I'll see what I can do and make a revision.

>
> > + if (ret)
> > + goto err;
> >
> > /*
> > * CCH may contain stale data if ts_force_cch_reload is set.
> > @@ -677,6 +679,10 @@ int gru_handle_user_call_os(unsigned long cb)
> > exit:
> > gru_unlock_gts(gts);
> > return ret;
> > +err:
> > + gru_unlock_gts(gts);
> > + gru_unload_context(gts, 1);
> > + return -EINVAL;
> > }
> >
> > /*
> > @@ -874,7 +880,11 @@ int gru_set_context_option(unsigned long arg)
> > } else {
> > gts->ts_user_blade_id = req.val1;
> > gts->ts_user_chiplet_id = req.val0;
> > - gru_check_context_placement(gts);
> > + if (gru_check_context_placement(gts)) {
> > + gru_unlock_gts(gts);
> > + gru_unload_context(gts, 1);
>
> Looking at this again, I think we should return 0, as we originally would
> have done in this case anyway.

I think here we have finished the handling of the gts when it's illegal.
So return 0 is fine for me.

>
> > + return -EINVAL;
> > + }
> > }
> > break;
> > case sco_gseg_owner:

> > * If the current task is the context owner, verify that the
> > @@ -726,15 +727,23 @@ void gru_check_context_placement(struct gru_thread_state *gts)
> > * references.

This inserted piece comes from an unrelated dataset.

0.3333, 0.1713], ["N", 0.8333, 0.6667, 0.1713], ["N", 0.8333, 0.1667, 0.1713], ["Ga", 0.0, 0.5, 0.2111], ["Ga", 0.1667, 0.8333, 0.2111], ["Ga", 0.0, 0.0, 0.2111], ["Ga", 0.1667, 0.3333, 0.2111], ["Ga", 0.3333, 0.6667, 0.2111], ["Ga", 0.3333, 0.1667, 0.2111], ["Ga", 0.5, 0.5, 0.2111], ["Ga", 0.6667, 0.8333, 0.2111], ["Ga", 0.5, 0.0, 0.2111], ["Ga", 0.6667, 0.3333, 0.2111], ["Ga", 0.8333, 0.6667, 0.2111], ["Ga", 0.8333, 0.1667, 0.2111], ["N", 0.1667, 0.6667, 0.2241], ["N", 0.3333, 1.0, 0.2241], ["N", 0.1667, 0.1667, 0.2241], ["N", 0.3333, 0.5, 0.2241], ["N", 0.5, 0.8333, 0.2241], ["N", 0.5, 0.3333, 0.2241], ["N", 0.6667, 0.6667, 0.2241], ["N", 0.8333, 1.0, 0.2241], ["N", 0.6667, 0.1667, 0.2241], ["N", 0.8333, 0.5, 0.2241], ["N", 0.0, 0.8333, 0.2241], ["N", 1.0, 0.3333, 0.2241], ["H", 0.3333, 1.0, 0.2448], ["H", 0.1667, 0.1667, 0.2448], ["H", 0.3333, 0.5, 0.2448], ["H", 0.5, 0.8333, 0.2448], ["H", 0.6667, 0.6667, 0.2448], ["H", 0.6667, 0.1667, 0.2448], ["H", 0.8333, 0.5, 0.2448], ["H", 0.0, 0.8333, 0.2448], ["H", 1.0, 0.3333, 0.2448], ["O", 0.4085, 0.1792, 0.9102], ["O", 0.9265, 0.8865, 0.9178], ["O", 0.0951, 0.4274, 0.6961], ["O", 0.2989, 0.1674, 0.671], ["Ta", 0.8571, 0.9771, 0.9377], ["O", 0.5455, 0.5321, 0.6072], ["O", 0.2838, 0.1398, 0.7475], ["O", 0.6131, 0.897, 0.8289], ["P", 0.6648, 0.1617, 0.9534], ["P", 0.3516, 0.683, 0.6372], ["Ta", 0.3962, 0.5921, 0.9354], ["O", 0.241, 0.8301, 0.8927], ["O", 0.0014, 0.3317, 0.6483], ["P", 0.6354, 0.2286, 0.7178], ["P", 0.5964, 0.6619, 0.6254], ["O", 0.9784, 0.674, 0.8729], ["O", 0.0512, 0.0982, 0.6861], ["O", 0.5467, 0.2396, 0.748], ["O", 0.6389, 0.7923, 0.6076], ["O", 0.471, 0.5169, 0.9603], ["O", 0.9991, 0.9652, 0.6066], ["O", 0.9905, 0.0318, 0.9654], ["O", 0.6796, 0.2987, 0.9638], ["O", 0.1746, 0.2679, 0.8026], ["P", 0.9936, 0.829, 0.6165], ["O", 0.1927, 0.0269, 0.8771], ["O", 0.221, 0.4371, 0.9215], ["O", 0.1568, 0.316, 0.9646], ["O", 0.7085, 0.8503, 0.9605], ["O", 0.1781, 0.4625, 0.7755], ["O", 0.9985, 0.5353, 0.9625], ["O", 0.4374, 0.7991, 0.7493], ["P", 0.5, 0.1694, 0.617], ["O", 0.995, 0.4609, 0.6067], ["O", 0.2023, 0.7254, 0.7574], ["O", 0.4038, 0.1655, 0.7914], ["O", 0.8696, 0.6704, 0.9643], ["O", 0.2307, 0.2252, 0.9238], ["O", 0.4367, 0.1789, 0.8409], ["P", 0.2793, 0.354, 0.8255], ["O", 0.4778, 0.659, 0.7932], ["O", 0.4664, 0.6377, 0.6429], ["P", 0.6647, 0.0709, 0.8971], ["P", 0.139, 0.2887, 0.9345], ["O", 0.6329, 0.3009, 0.6073], ["O", 0.5295, 0.0328, 0.9632], ["O", 0.7344, 0.1575, 0.8739], ["O", 0.3368, 0.6598, 0.9638], ["O", 0.0095, 0.6921, 0.9234], ["O", 0.8159, 0.6537, 0.8313], ["O", 0.372, 0.9805, 0.7608], ["O", 0.8653, 0.197, 0.6072], ["O", 0.6459, 0.3493, 0.8111], ["O", 0.35, 0.1684, 0.961], ["P", 0.4684, 0.2542, 0.6709], ["O", 0.6652, 0.1706, 0.9221], ["O", 0.5237, 0.3993, 0.6636], ["O", 0.2913, 0.4889, 0.8321], ["P", 0.4112, 0.1322, 0.7603], ["O", 0.1854, 0.9783, 0.929], ["P", 0.3244, 0.8389, 0.7403], ["Ta", 0.3487, 0.2, 0.8716], ["O", 0.1357, 0.7962, 0.9662], ["O", 0.3874, 0.7373, 0.9136], ["O", 0.4995, 0.2056, 0.6978], ["O", 0.3901, 0.4041, 0.7554], ["O", 0.3133, 0.6492, 0.6071], ["O", 0.8665, 0.7007, 0.6037], ["O", 0.1265, 0.2377, 0.753], ["P", 0.3704, 0.8184, 0.8899], ["O", 0.3778, 0.7563, 0.8635], ["O", 0.5493, 0.6389, 0.8562], ["O", 0.9424, 0.2371, 0.7845], ["O", 0.9734, 0.8174, 0.6472], ["O", 0.6228, 0.0918, 0.7206], ["O", 0.3679, 0.1705, 0.6071], ["P", 0.9973, 0.3304, 0.6165], ["O", 0.7076, 0.6893, 0.6458], ["O", 0.8319, 0.7329, 0.6907], ["O", 0.7191, 0.9834, 0.9114], ["O", 0.2724, 0.2899, 0.7109], ["P", 0.1938, 0.2092, 0.6834], ["O", 0.7287, 0.6061, 0.8811], ["Ta", 0.0615, 0.848, 0.8958], ["O", 0.5306, 0.5991, 0.9071], ["P", 0.0894, 0.3032, 0.7789], ["O", 0.9929, 0.1932, 0.9246], ["O", 0.2364, 0.254, 0.8506], ["O", 0.2206, 0.3397, 0.6649], ["P", 0.5719, 0.5648, 0.8794], ["O", 0.5007, 0.0384, 0.6069], ["P", 0.2777, 0.2813, 0.7424], ["Ta", 0.4739, 0.7307, 0.8294], ["O", 0.3202, 0.7437, 0.8094], ["O", 0.2195, 0.5563, 0.652], ["P", 0.0034, 0.673, 0.9538], ["O", 0.4992, 0.9741, 0.8932], ["O", 0.3068, 0.8727, 0.7127], ["O", 0.8391, 0.5543, 0.655], ["O", 0.7916, 0.146, 0.963], ["P", 0.2949, 0.1277, 0.9323], ["P", 0.4968, 0.2751, 0.8141], ["P", 0.8374, 0.6793, 0.6641], ["O", 0.7513, 0.369, 0.7139], ["P", 0.8616, 0.694, 0.859], ["O", 0.1291, 0.8321, 0.6071], ["P", 0.1332, 0.419, 0.6684], ["Ta", 0.3224, 0.66, 0.7774], ["O", 0.4841, 0.4032, 0.8766], ["O", 0.1294, 0.3295, 0.6066], ["O", 0.3867, 0.8191, 0.6475], ["O", 0.4968, 0.1632, 0.6486], ["O", 0.4254, 0.3704, 0.8162], ["O", 0.9257, 0.8495, 0.8687]]}, "definitions": "The barrier for holes is the channel's valence edge less the insulator's, and that for electrons is the insulator's conduction edge less the channel's. By our own rule, the glass's valence edge passes over one filled level for every 20 anions, which in oxides usually puts it 0.2 to 0.7 eV under the highest, and with nitrogen can put it further. Its conduction edge passes over up to as many empty levels that are spread over fewer than ten atoms.", "run_times": ["r²SCAN and HSE06 on the channel's crystal (4 atoms): 11 s on 16 vCPUs (Intel Xeon).", "melt, quench and vibrations of the glass with PET-MAD, 6 runs (105 atoms): 1,913 to 1,965 s each on 4 vCPUs (AMD EPYC).", "r²SCAN relaxation of the glass in the DFT code, 6 runs (105 atoms): 298 to 914 s each on 16 vCPUs (AMD EPYC, Intel Xeon).", "levels of the glass in the DFT code, once with HSE06 and twice with dielectric-dependent PBE0, 6 runs (105 atoms): 235 to 437 s each on 16 vCPUs (AMD EPYC, Intel Xeon).", "melt and quench of the insulator on the channel with PET-MAD, 10 runs (282 atoms): 1,233 to 5,911 s each on 16 vCPUs (AMD EPYC).", "r²SCAN relaxation of the stack in the DFT code, 10 runs (372 atoms): 541 to 1,121 s each on 16 vCPUs (AMD EPYC, Intel Xeon)."]}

Pthread apps use non-owner references to the CBRs.
> > */
> > gru = gts->ts_gru;
> > + /*
> > + * If gru or gts->ts_tgid_owner isn't initialized properly, return
> > + * success is fine, for it's not a deadly error. The related variable
> > + * can be reconfigure in other function.The caller is responsible
> > + * for their inspection, and reinitialization if needed.
> > + */
>
> How about this instead?
> "If gru or gts->ts_tgid_owner isn't initialized properly, return
> success to indicate that the caller does not need to unload the gru
> context. The caller is responsible for their inspection and
> reinitialization if needed."
>

Yes, sounds much more clear for the developer, thanks for your suggestion :)

Best regards,
Zheng Wang